_ABOUT THIS EXERCISE:_ From the passage on Ivanovden, list every dish that should always be on the ritual table that day, including any description given in parentheses.

_READING PASSAGE:_
IVANOVDEN (Saint John’s Day) - January 7th

Saint Ivan’s Day (Saint Yoan the Baptist) Wedding Season

 

    The Name day of everyone named Ivan, Vanyo, Vanya, Yoan/Ioan, Yoanna/Ioanna, Yonko/Yonka, Yoto, Ivaylo, Ivo, Ivona, Kaloyan, Jan/Jean, and Janna (whose names all have the basic meaning of "God's blessing").

     The ritual table on that day should always include the following dishes: boiled wheat, cooked beans, stewed dried fruit, banitsa (cheese pastry), baked blood sausage, baked loukanka sausage, pork ribs cooked with cabbage.

     On Ivanovden, the Orthodox Church celebrates the Day of Stain John the Baptist, who baptized Jesus Christ in the Jordan River (John is Ivan in Bulgarian, hence Ivanovden – meaning the Day of John). John recognized and pointed out Jesus as the Messenger of God – therefore he was called Forerunner, since he was sent to prepare the way for the Lord Messiah.

      Ivanovden is a traditional folk festival, part of the rich in festivities cycle around Christmas and New Year. Essential for that day is the ritual involving water – the ritual bathing for good health’s sake performed on Yordanovden/Epiphany day, continues on the next day too. The newly-wed men are bathed by the best man at their wedding, or the bride’s brother. Therefore, bathing can be seen as an element of the post-nuptial rituals, thus ending the wide range of various marital rituals. Bachelors bathe maidens on that day; as well as young man and all having their name day today are also being bathed.

_DATA EXTRACT:_

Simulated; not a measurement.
{"material": "amorphous Si₀.₈Ta₀.₂O₂.₁ on GaN", "family": "amorphous insulators on GaN and silicon carbide", "design": {"channel": "GaN", "host": "Si", "guest": "Ta", "share": 0.2, "nitrogen": 0}, "what": "one periodic stack of amorphous Si₀.₈Ta₀.₂O₂.₁ and GaN(0001), with two interfaces", "formula": "Ga120Ta8H18N120O93Si32", "method": "Quenched from the melt with the learned potential PET-MAD, and partly relaxed in r²SCAN with the channel's inner planes held. The barriers use this stack's line-up, HSE06 edges for the channel, and dielectric-dependent PBE0 edges for the vibrating glass. The channel is two mirrored halves, whose backs are capped with hydrogen and face each other across a gap.", "check_against_measurements": {"summary": "Barriers for holes were compared with 18 photoemission values from three groups, mostly of simple oxides on GaN. A change of insulator within one group's values was 0.63 eV off, against 1.03 eV for predicting no change, but among the metal oxides alone it was hardly better than predicting no change. Barriers for electrons failed the same check (1.6 eV off, no better than no change), and oxynitrides, the interface's own dipole and the other properties are unchecked.", "properties": {"barrier for holes": {"bar": "missed, with an error in a change of 0.63 eV, where 0.5 was allowed and predicting no change gives 1.03", "least_change_taken_as_resolved": "0.65 eV"}}, "failed": {"barrier for electrons": "an error in a change of 1.63 eV, against a bar of 0.50 and 1.60 for predicting no change"}}, "known_limit": "Against 12 measured cases on GaN and SiC, ten of this method's conduction edges were within about 0.8 eV, as often high as low. MgO's was about 3 eV too low, and that of an oxide of Al and Ti 1.5 eV too high. So a change in the barrier for electrons between insulators was no better than predicting none.", "caveats": ["By our own rule, a cell is partly crystallised if its cations' strongest Bragg peak is over half a perfect crystal's. Glassy ones have 0.15 to 0.4 of it, and some lie between.", "The hybrid's gaps of these glasses can miss those of real films by about 2 eV either way. Silica's is 9.9 eV against a measured 8.9 (Afanas'ev and Stesmans, 2000), and MgO's barriers on GaN are 2.3 eV for holes and 0.1 for electrons, against a measured 1.2 and 2.8 (Supardan and colleagues, 2019)."], "against_photoemission": "This very pair wasn't compared. In the check's SiO₂ on GaN, the barrier for holes is within 0.1 eV of the median of 2 series of measurements (whose values span 1.2 eV). This design may miss by another amount.", "quench_ps": 13.8, "partly_crystallised": false, "strongest_bragg_peak_of_the_cations": 0.173, "barriers_ev": {"electrons": 2.639, "holes": 2.453}, "r2scan_gap_at_one_k_point_ev": 2.311, "largest_force_left_ev_angstrom": 0.156, "structure_from_learned_potential": {"lattice_angstrom": [[9.567, 5.524, 0.0], [-9.567, 5.524, 0.0], [0.0, 0.0, 48.488]], "sites_fractional": [["Ga", 0.0025, 0.5003, 0.5787], ["Ga", 0.1722, 0.8364, 0.5743], ["Ga", 0.0079, 0.9969, 0.5771], ["Ga", 0.1677, 0.337, 0.5799], ["Ga", 0.3361, 0.6695, 0.577], ["Ga", 0.3361, 0.1743, 0.5815], ["Ga", 0.5031, 0.5081, 0.5813], ["Ga", 0.6712, 0.837, 0.5755], ["Ga", 0.5013, 0.0036, 0.5801], ["Ga", 0.6635, 0.3215, 0.5804], ["Ga", 0.8369, 0.6648, 0.5769], ["Ga", 0.8465, 0.1726, 0.5796], ["N", 0.1697, 0.6667, 0.5646], ["N", 0.3374, 0.0099, 0.5658], ["N", 0.1709, 0.1722, 0.5661], ["N", 0.3365, 0.503, 0.5661], ["N", 0.5002, 0.8368, 0.5646], ["N", 0.5046, 0.3401, 0.5676], ["N", 0.6695, 0.666, 0.5652], ["N", 0.8422, 0.0035, 0.5659], ["N", 0.6729, 0.1611, 0.5655], ["N", 0.8298, 0.4914, 0.5664], ["N", 0.0026, 0.8289, 0.5623], ["N", 0.0071, 0.338, 0.5643], ["Ga", 0.1666, 0.6655, 0.5245], ["Ga", 0.335, 0.003, 0.5253], ["Ga", 0.1681, 0.1681, 0.5258], ["Ga", 0.3337, 0.4997, 0.5255], ["Ga", 0.4995, 0.8343, 0.5248], ["Ga", 0.5009, 0.3347, 0.5265], ["Ga", 0.6664, 0.6653, 0.5251], ["Ga", 0.8352, 0.0017, 0.5252], ["Ga", 0.6678, 0.1657, 0.5256], ["Ga", 0.8324, 0.4977, 0.5257], ["Ga", 0.9997, 0.8328, 0.5235], ["Ga", 0.0012, 0.3337, 0.525], ["N", 0.0, 0.5, 0.5119], ["N", 0.1667, 0.8333, 0.5119], ["N", 0.0, 0.0, 0.5119], ["N", 0.1667, 0.3333, 0.5119], ["N", 0.3333, 0.6667, 0.5119], ["N", 0.3333, 0.1667, 0.5119], ["N", 0.5, 0.5, 0.5119], ["N", 0.6667, 0.8333, 0.5119], ["N", 0.5, 0.0, 0.5119], ["N", 0.6667, 0.3333, 0.5119], ["N", 0.8333, 0.6667, 0.5119], ["N", 0.8333, 0.1667, 0.5119], ["Ga", 0.0, 0.5, 0.4715], ["Ga", 0.1667, 0.8333, 0.4715], ["Ga", 0.0, 0.0, 0.4715], ["Ga", 0.1667, 0.3333, 0.4715], ["Ga", 0.3333, 0.6667, 0.4715], ["Ga", 0.3333, 0.1667, 0.4715], ["Ga", 0.5, 0.5, 0.4715], ["Ga", 0.6667, 0.8333, 0.4715], ["Ga", 0.5, 0.0, 0.4715], ["Ga", 0.6667, 0.3333, 0.4715], ["Ga", 0.8333, 0.6667, 0.4715], ["Ga", 0.8333, 0.1667, 0.4715], ["N", 0.1667, 0.6667, 0.4583], ["N", 0.3333, 1.0, 0.4583], ["N", 0.1667, 0.1667, 0.4583], ["N", 0.3333, 0.5, 0.4583], ["N", 0.5, 0.8333, 0.4583], ["N", 0.5, 0.3333, 0.4583], ["N", 0.6667, 0.6667, 0.4583], ["N", 0.8333, 1.0, 0.4583], ["N", 0.6667, 0.1667, 0.4583], ["N", 0.8333, 0.5, 0.4583], ["N", 0.0, 0.8333, 0.4583], ["N", 1.0, 0.3333, 0.4583], ["Ga", 0.1667, 0.6667, 0.418], ["Ga", 0.3333, 1.0, 0.418], ["Ga", 0.1667, 0.1667, 0.418], ["Ga", 0.3333, 0.5, 0.418], ["Ga", 0.5, 0.8333, 0.418], ["Ga", 0.5, 0.3333, 0.418], ["Ga", 0.6667, 0.6667, 0.418], ["Ga", 0.8333, 1.0, 0.418], ["Ga", 0.6667, 0.1667, 0.418], ["Ga", 0.8333, 0.5, 0.418], ["Ga", 0.0, 0.8333, 0.418], ["Ga", 1.0, 0.3333, 0.418], ["N", 0.0, 0.5, 0.4048], ["N", 0.1667, 0.8333, 0.4048], ["N", 0.0, 0.0, 0.4048], ["N", 0.1667, 0.3333, 0.4048], ["N", 0.3333, 0.6667, 0.4048], ["N", 0.3333, 0.1667, 0.4048], ["N", 0.5, 0.5, 0.4048], ["N", 0.6667, 0.8333, 0.4048], ["N", 0.5, 0.0, 0.4048], ["N", 0.6667, 0.3333, 0.4048], ["N", 0.8333, 0.6667, 0.4048], ["N", 0.8333, 0.1667, 0.4048], ["Ga", 0.0, 0.5, 0.3644], ["Ga", 0.1667, 0.8333, 0.3644], ["Ga", 0.0, 0.0, 0.3644], ["Ga", 0.1667, 0.3333, 0.3644], ["Ga", 0.3333, 0.6667, 0.3644], ["Ga", 0.3333, 0.1667, 0.3644], ["Ga", 0.5, 0.5, 0.3644], ["Ga", 0.6667, 0.8333, 0.3644], ["Ga", 0.5, 0.0, 0.3644], ["Ga", 0.6667, 0.3333, 0.3644], ["Ga", 0.8333, 0.6667, 0.3644], ["Ga", 0.8333, 0.1667, 0.3644], ["N", 0.1667, 0.6667, 0.3512], ["N", 0.3333, 1.0, 0.3512], ["N", 0.1667, 0.1667, 0.3512], ["N", 0.3333, 0.5, 0.3512], ["N", 0.5, 0.8333, 0.3512], ["N", 0.5, 0.3333, 0.3512], ["N", 0.6667, 0.6667, 0.3512], ["N", 0.8333, 1.0, 0.3512], ["N", 0.6667, 0.1667, 0.3512], ["N", 0.8333, 0.5, 0.3512], ["N", 0.0, 0.8333, 0.3512], ["N", 1.0, 0.3333, 0.3512], ["H", 0.3333, 1.0, 0.3302], ["H", 0.1667, 0.1667, 0.3302], ["H", 0.3333, 0.5, 0.3302], ["H", 0.5, 0.8333, 0.3302], ["H", 0.6667, 0.6667, 0.3302], ["H", 0.6667, 0.1667, 0.3302], ["H", 0.8333, 0.5, 0.3302], ["H", 0.0, 0.8333, 0.3302], ["H", 1.0, 0.3333, 0.3302], ["Ga", 0.9927, 0.4996, 0.0051], ["Ga", 0.1631, 0.8373, 0.9972], ["Ga", 0.9976, 0.998, 0.9974], ["Ga", 0.1609, 0.3336, 0.9975], ["Ga", 0.3344, 0.6662, 0.0052], ["Ga", 0.325, 0.1623, 0.9997], ["Ga", 0.4992, 0.5059, 0.0004], ["Ga", 0.6706, 0.8381, 0.9954], ["Ga", 0.4898, 0.9981, 0.0013], ["Ga", 0.6696, 0.3372, 0.0012], ["Ga", 0.8302, 0.6699, 0.003], ["Ga", 0.822, 0.1627, 0.998], ["N", 0.1655, 0.6674, 0.0118], ["N", 0.3232, 0.9974, 0.015], ["N", 0.1611, 0.1692, 0.0119], ["N", 0.3259, 0.4961, 0.0138], ["N", 0.5015, 0.8335, 0.0123], ["N", 0.4969, 0.3346, 0.0116], ["N", 0.6633, 0.6728, 0.0137], ["N", 0.8333, 0.0025, 0.012], ["N", 0.6587, 0.1646, 0.0137], ["N", 0.8331, 0.5057, 0.016], ["N", 0.9995, 0.8357, 0.0141], ["N", 0.992, 0.3311, 0.0119], ["Ga", 0.1666, 0.6688, 0.0539], ["Ga", 0.3314, 0.9995, 0.0539], ["Ga", 0.1651, 0.166, 0.0524], ["Ga", 0.332, 0.4978, 0.054], ["Ga", 0.5031, 0.835, 0.0533], ["Ga", 0.4991, 0.3329, 0.0528], ["Ga", 0.6662, 0.6687, 0.0534], ["Ga", 0.8338, 0.9997, 0.0521], ["Ga", 0.6662, 0.1663, 0.0534], ["Ga", 0.8325, 0.5009, 0.0553], ["Ga", 0.001, 0.835, 0.0533], ["Ga", 0.9988, 0.331, 0.0531], ["N", 0.0, 0.5, 0.0668], ["N", 0.1667, 0.8333, 0.0668], ["N", 0.0, 0.0, 0.0668], ["N", 0.1667, 0.3333, 0.0668], ["N", 0.3333, 0.6667, 0.0668], ["N", 0.3333, 0.1667, 0.0668], ["N", 0.5, 0.5, 0.0668], ["N", 0.6667, 0.8333, 0.0668], ["N", 0.5, 0.0, 0.0668], ["N", 0.6667, 0.3333, 0.0668], ["N", 0.8333, 0.6667, 0.0668], ["N", 0.8333, 0.1667, 0.0668], ["Ga", 0.0, 0.5, 0.1071], ["Ga", 0.1667, 0.8333, 0.1071], ["Ga", 0.0, 0.0, 0.1071], ["Ga", 0.1667, 0.3333, 0.1071], ["Ga", 0.3333, 0.6667, 0.1071], ["Ga", 0.3333, 0.1667, 0.1071], ["Ga", 0.5, 0.5, 0.1071], ["Ga", 0.6667, 0.8333, 0.1071], ["Ga", 0.5, 0.0, 0.1071], ["Ga", 0.6667, 0.3333, 0.1071], ["Ga", 0.8333, 0.6667, 0.1071], ["Ga", 0.8333, 0.1667, 0.1071], ["N", 0.1667, 0.6667, 0.1203], ["N", 0.3333, 1.0, 0.1203], ["N", 0.1667, 0.1667, 0.1203], ["N", 0.3333, 0.5, 0.1203], ["N", 0.5, 0.8333, 0.1203], ["N", 0.5, 0.3333, 0.1203], ["N", 0.6667, 0.6667, 0.1203], ["N", 0.8333, 1.0, 0.1203], ["N", 0.6667, 0.1667, 0.1203], ["N", 0.8333, 0.5, 0.1203], ["N", 0.0, 0.8333, 0.1203], ["N", 1.0, 0.3333, 0.1203], ["Ga", 0.1667, 0.6667, 0.1607], ["Ga", 0.3333, 1.0, 0.1607], ["Ga", 0.1667, 0.1667, 0.1607], ["Ga", 0.3333, 0.5, 0.1607], ["Ga", 0.5, 0.8333, 0.1607], ["Ga", 0.5, 0.3333, 0.1607], ["Ga", 0.6667, 0.6667, 0.1607], ["Ga", 0.8333, 1.0, 0.1607], ["Ga", 0.6667, 0.1667, 0.1607], ["Ga", 0.8333, 0.5, 0.1607], ["Ga", 0.0, 0.8333, 0.1607], ["Ga", 1.0, 0.3333, 0.1607], ["N", 0.0, 0.5, 0.1739], ["N", 0.1667, 0.8333, 0.1739], ["N", 0.0, 0.0, 0.1739], ["N", 0.1667, 0.3333, 0.1739], ["N", 0.3333, 0.6667, 0.1739], ["N", 0.3333, 0.1667, 0.1739], ["N", 0.5, 0.5, 0.1739], ["N", 0.6667, 0.8333, 0.1739], ["N", 0.5, 0.0, 0.1739], ["N", 0.6667, 0.3333, 0.1739], ["N", 0.8333, 0.6667, 0.1739], ["N", 0.8333, 0.1667, 0.1739], ["Ga", 0.0, 0.5, 0.2143], ["Ga", 0.1667, 0.8333, 0.2143], ["Ga", 0.0, 0.0, 0.2143], ["Ga", 0.1667, 0.3333, 0.2143], ["Ga", 0.3333, 0.6667, 0.2143], ["Ga", 0.3333, 0.1667, 0.2143], ["Ga", 0.5, 0.5, 0.2143], ["Ga", 0.6667, 0.8333, 0.2143], ["Ga", 0.5, 0.0, 0.2143], ["Ga", 0.6667, 0.3333, 0.2143], ["Ga", 0.8333, 0.6667, 0.2143], ["Ga", 0.8333, 0.1667, 0.2143], ["N", 0.1667, 0.6667, 0.2275], ["N", 0.3333, 1.0, 0.2275], ["N", 0.1667, 0.1667, 0.2275], ["N", 0.3333, 0.5, 0.2275], ["N", 0.5, 0.8333, 0.2275], ["N", 0.5, 0.3333, 0.2275], ["N", 0.6667, 0.6667, 0.2275], ["N", 0.8333, 1.0, 0.2275], ["N", 0.6667, 0.1667, 0.2275], ["N", 0.8333, 0.5, 0.2275], ["N", 0.0, 0.8333, 0.2275], ["N", 1.0, 0.3333, 0.2275], ["H", 0.3333, 1.0, 0.2485], ["H", 0.1667, 0.1667, 0.2485], ["H", 0.3333, 0.5, 0.2485], ["H", 0.5, 0.8333, 0.2485], ["H", 0.6667, 0.6667, 0.2485], ["H", 0.6667, 0.1667, 0.2485], ["H", 0.8333, 0.5, 0.2485], ["H", 0.0, 0.8333, 0.2485], ["H", 1.0, 0.3333, 0.2485], ["Si", 0.3916, 0.8167, 0.7412], ["Ta", 0.2792, 0.298, 0.6435], ["Si", 0.3031, 0.5948, 0.8331], ["O", 0.8488, 0.7024, 0.7814], ["O", 0.6785, 0.0477, 0.6439], ["O", 0.5605, 0.7723, 0.6595], ["O", 0.1226, 0.4036, 0.7671], ["O", 0.8878, 0.5989, 0.735], ["O", 0.2202, 0.9958, 0.6899], ["O", 0.7824, 0.1505, 0.9616], ["O", 0.3774, 0.529, 0.8147], ["O", 0.1971, 0.3594, 0.6181], ["O", 0.0587, 0.0839, 0.7112], ["Si", 0.388, 0.0595, 0.9484], ["Si", 0.9553, 0.4157, 0.6907], ["Si", 0.7251, 0.0204, 0.9407], ["Si", 0.6946, 0.744, 0.8973], ["O", 0.6994, 0.0024, 0.8317], ["O", 0.2882, 0.4619, 0.7236], ["O", 0.9939, 0.1916, 0.8062], ["Ta", 0.7994, 0.656, 0.8403], ["O", 0.1314, 0.141, 0.6576], ["Si", 0.0637, 0.0893, 0.7439], ["O", 0.5767, 0.9743, 0.9245], ["Si", 0.504, 0.5144, 0.9354], ["O", 0.2961, 0.5501, 0.865], ["O", 0.7386, 0.4319, 0.7755], ["O", 0.7962, 0.3244, 0.6464], ["Si", 0.8601, 0.845, 0.7694], ["O", 0.9743, 0.6682, 0.8277], ["O", 0.0283, 0.3848, 0.6644], ["O", 0.557, 0.6489, 0.9152], ["O", 0.354, 0.3883, 0.9253], ["O", 0.6093, 0.1735, 0.7945], ["Si", 0.5165, 0.7055, 0.6286], ["Si", 0.3153, 0.8242,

_OUTPUT:_
- boiled wheat
- cooked beans
- stewed dried fruit
- banitsa (cheese pastry)
- baked blood sausage
- baked loukanka sausage
- pork ribs cooked with cabbage